- _TASK PROMPT_
In the entries below, find the line with "At the PBEsol, at" and the line with "Ge2V [P6_222] |". Return those two lines and all lines between them, exactly.

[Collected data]
• • • • • • •
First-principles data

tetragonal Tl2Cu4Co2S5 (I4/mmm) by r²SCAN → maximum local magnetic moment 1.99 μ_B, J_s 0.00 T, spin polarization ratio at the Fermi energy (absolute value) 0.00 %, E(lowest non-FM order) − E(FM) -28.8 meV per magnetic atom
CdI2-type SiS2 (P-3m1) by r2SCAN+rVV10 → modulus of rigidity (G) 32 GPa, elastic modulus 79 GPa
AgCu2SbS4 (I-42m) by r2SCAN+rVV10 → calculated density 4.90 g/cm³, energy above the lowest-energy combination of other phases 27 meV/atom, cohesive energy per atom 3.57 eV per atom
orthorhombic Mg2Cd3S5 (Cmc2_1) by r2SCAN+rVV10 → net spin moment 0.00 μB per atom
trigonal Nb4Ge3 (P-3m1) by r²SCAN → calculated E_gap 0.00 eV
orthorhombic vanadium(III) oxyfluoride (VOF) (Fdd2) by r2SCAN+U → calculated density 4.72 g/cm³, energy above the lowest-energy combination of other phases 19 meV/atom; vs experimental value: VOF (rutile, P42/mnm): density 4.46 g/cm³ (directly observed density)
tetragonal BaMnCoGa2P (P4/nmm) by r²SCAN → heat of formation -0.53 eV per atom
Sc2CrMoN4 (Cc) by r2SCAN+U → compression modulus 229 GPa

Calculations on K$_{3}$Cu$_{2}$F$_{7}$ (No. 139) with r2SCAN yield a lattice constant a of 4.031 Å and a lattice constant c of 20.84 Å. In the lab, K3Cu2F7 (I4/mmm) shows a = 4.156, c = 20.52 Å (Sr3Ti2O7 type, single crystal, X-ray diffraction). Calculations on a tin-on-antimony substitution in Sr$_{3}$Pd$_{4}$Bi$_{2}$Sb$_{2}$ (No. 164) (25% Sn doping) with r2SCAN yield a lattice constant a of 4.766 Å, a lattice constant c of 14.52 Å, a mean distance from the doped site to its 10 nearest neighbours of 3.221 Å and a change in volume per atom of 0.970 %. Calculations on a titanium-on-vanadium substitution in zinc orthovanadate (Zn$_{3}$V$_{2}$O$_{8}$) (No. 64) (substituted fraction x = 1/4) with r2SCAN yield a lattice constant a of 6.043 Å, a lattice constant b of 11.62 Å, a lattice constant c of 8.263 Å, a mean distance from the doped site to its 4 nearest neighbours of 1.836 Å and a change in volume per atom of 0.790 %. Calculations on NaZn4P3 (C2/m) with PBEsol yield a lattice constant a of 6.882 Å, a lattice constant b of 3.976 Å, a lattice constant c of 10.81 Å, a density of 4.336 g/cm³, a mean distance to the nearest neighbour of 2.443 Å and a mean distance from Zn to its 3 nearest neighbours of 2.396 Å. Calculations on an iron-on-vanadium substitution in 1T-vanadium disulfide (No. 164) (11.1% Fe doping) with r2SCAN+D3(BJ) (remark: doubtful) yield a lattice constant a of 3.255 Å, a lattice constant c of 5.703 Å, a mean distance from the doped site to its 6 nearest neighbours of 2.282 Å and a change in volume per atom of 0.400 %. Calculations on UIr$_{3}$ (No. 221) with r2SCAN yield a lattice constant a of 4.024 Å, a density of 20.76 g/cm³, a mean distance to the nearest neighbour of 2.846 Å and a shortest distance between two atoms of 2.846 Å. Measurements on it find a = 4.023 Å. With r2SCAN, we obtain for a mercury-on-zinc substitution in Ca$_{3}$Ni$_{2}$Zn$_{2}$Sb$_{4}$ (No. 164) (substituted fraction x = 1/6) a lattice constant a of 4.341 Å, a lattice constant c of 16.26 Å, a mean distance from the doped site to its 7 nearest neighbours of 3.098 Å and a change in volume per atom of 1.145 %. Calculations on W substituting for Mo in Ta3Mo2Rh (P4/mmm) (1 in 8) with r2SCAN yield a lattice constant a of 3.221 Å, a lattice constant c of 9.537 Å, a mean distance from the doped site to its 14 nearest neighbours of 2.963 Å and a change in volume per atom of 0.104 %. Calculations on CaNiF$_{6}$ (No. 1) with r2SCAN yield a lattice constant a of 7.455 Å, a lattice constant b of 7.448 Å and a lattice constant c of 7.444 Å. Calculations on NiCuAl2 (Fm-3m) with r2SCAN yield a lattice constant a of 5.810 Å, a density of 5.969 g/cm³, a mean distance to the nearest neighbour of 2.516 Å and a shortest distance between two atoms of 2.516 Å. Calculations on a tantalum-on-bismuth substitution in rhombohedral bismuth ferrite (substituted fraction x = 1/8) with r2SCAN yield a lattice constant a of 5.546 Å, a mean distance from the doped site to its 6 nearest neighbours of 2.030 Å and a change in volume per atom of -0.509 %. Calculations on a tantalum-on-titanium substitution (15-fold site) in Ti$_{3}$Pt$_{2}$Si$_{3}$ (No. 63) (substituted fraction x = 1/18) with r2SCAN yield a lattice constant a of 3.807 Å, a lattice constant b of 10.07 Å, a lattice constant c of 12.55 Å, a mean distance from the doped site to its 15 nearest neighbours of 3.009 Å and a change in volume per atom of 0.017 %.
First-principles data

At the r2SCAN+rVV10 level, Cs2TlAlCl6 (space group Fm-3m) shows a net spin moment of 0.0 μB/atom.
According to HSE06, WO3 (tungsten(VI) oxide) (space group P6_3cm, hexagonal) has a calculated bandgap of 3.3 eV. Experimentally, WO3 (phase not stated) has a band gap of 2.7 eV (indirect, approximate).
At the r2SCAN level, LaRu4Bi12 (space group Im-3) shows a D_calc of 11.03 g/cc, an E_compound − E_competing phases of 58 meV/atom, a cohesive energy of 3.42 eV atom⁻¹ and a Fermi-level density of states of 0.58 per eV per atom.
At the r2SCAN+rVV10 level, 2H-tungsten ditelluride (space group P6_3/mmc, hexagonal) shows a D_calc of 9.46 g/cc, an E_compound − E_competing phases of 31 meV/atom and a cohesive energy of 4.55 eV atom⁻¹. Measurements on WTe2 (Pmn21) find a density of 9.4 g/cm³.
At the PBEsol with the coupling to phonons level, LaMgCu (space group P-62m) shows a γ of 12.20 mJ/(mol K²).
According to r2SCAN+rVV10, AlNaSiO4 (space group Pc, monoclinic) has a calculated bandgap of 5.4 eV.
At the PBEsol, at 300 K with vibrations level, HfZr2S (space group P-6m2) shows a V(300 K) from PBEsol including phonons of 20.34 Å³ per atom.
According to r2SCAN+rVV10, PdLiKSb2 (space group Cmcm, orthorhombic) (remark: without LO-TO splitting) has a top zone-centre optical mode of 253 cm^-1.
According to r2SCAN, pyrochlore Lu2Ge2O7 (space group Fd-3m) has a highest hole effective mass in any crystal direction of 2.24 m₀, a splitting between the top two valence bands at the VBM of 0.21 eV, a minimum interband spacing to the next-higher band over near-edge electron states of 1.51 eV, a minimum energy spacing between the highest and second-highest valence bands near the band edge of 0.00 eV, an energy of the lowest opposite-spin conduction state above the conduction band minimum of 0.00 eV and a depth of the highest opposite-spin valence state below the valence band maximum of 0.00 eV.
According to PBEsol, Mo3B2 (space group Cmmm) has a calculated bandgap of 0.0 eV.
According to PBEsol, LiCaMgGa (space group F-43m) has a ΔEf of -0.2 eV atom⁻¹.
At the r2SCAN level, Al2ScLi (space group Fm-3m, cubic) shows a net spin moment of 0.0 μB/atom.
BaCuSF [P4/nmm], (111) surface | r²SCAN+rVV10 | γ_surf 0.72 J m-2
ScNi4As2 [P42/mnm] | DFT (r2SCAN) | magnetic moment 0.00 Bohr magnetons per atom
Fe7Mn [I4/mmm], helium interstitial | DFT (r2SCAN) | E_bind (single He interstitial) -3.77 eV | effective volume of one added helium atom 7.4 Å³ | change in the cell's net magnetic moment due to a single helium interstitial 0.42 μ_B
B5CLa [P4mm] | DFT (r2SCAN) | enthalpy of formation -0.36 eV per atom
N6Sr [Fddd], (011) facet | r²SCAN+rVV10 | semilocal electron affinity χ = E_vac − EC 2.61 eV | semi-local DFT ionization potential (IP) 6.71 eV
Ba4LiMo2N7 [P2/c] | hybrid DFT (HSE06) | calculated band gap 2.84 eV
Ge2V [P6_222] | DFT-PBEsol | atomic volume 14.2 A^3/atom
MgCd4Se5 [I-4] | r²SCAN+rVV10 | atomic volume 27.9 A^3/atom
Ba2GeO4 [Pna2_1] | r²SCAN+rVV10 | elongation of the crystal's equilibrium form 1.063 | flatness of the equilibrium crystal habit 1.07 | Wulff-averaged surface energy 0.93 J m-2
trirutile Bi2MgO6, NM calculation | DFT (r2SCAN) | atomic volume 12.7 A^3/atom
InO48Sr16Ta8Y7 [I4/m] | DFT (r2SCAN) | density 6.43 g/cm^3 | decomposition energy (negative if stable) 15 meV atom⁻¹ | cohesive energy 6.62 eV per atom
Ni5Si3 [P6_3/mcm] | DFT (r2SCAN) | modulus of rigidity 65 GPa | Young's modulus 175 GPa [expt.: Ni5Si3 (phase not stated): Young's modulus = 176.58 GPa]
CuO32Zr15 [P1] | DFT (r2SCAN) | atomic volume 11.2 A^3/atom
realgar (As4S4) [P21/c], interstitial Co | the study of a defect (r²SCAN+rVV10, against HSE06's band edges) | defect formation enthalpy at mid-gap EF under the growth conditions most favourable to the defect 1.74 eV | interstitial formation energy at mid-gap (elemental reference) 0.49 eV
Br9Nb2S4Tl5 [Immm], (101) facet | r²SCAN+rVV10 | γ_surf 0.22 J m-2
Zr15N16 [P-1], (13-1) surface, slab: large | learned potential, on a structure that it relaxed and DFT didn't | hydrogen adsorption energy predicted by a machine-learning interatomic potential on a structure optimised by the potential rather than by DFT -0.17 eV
• • • • • • •
- _TASK RESPONSE_
At the PBEsol, at 300 K with vibrations level, HfZr2S (space group P-6m2) shows a V(300 K) from PBEsol including phonons of 20.34 Å³ per atom.
According to r2SCAN+rVV10, PdLiKSb2 (space group Cmcm, orthorhombic) (remark: without LO-TO splitting) has a top zone-centre optical mode of 253 cm^-1.
According to r2SCAN, pyrochlore Lu2Ge2O7 (space group Fd-3m) has a highest hole effective mass in any crystal direction of 2.24 m₀, a splitting between the top two valence bands at the VBM of 0.21 eV, a minimum interband spacing to the next-higher band over near-edge electron states of 1.51 eV, a minimum energy spacing between the highest and second-highest valence bands near the band edge of 0.00 eV, an energy of the lowest opposite-spin conduction state above the conduction band minimum of 0.00 eV and a depth of the highest opposite-spin valence state below the valence band maximum of 0.00 eV.
According to PBEsol, Mo3B2 (space group Cmmm) has a calculated bandgap of 0.0 eV.
According to PBEsol, LiCaMgGa (space group F-43m) has a ΔEf of -0.2 eV atom⁻¹.
At the r2SCAN level, Al2ScLi (space group Fm-3m, cubic) shows a net spin moment of 0.0 μB/atom.
BaCuSF [P4/nmm], (111) surface | r²SCAN+rVV10 | γ_surf 0.72 J m-2
ScNi4As2 [P42/mnm] | DFT (r2SCAN) | magnetic moment 0.00 Bohr magnetons per atom
Fe7Mn [I4/mmm], helium interstitial | DFT (r2SCAN) | E_bind (single He interstitial) -3.77 eV | effective volume of one added helium atom 7.4 Å³ | change in the cell's net magnetic moment due to a single helium interstitial 0.42 μ_B
B5CLa [P4mm] | DFT (r2SCAN) | enthalpy of formation -0.36 eV per atom
N6Sr [Fddd], (011) facet | r²SCAN+rVV10 | semilocal electron affinity χ = E_vac − EC 2.61 eV | semi-local DFT ionization potential (IP) 6.71 eV
Ba4LiMo2N7 [P2/c] | hybrid DFT (HSE06) | calculated band gap 2.84 eV
Ge2V [P6_222] | DFT-PBEsol | atomic volume 14.2 A^3/atom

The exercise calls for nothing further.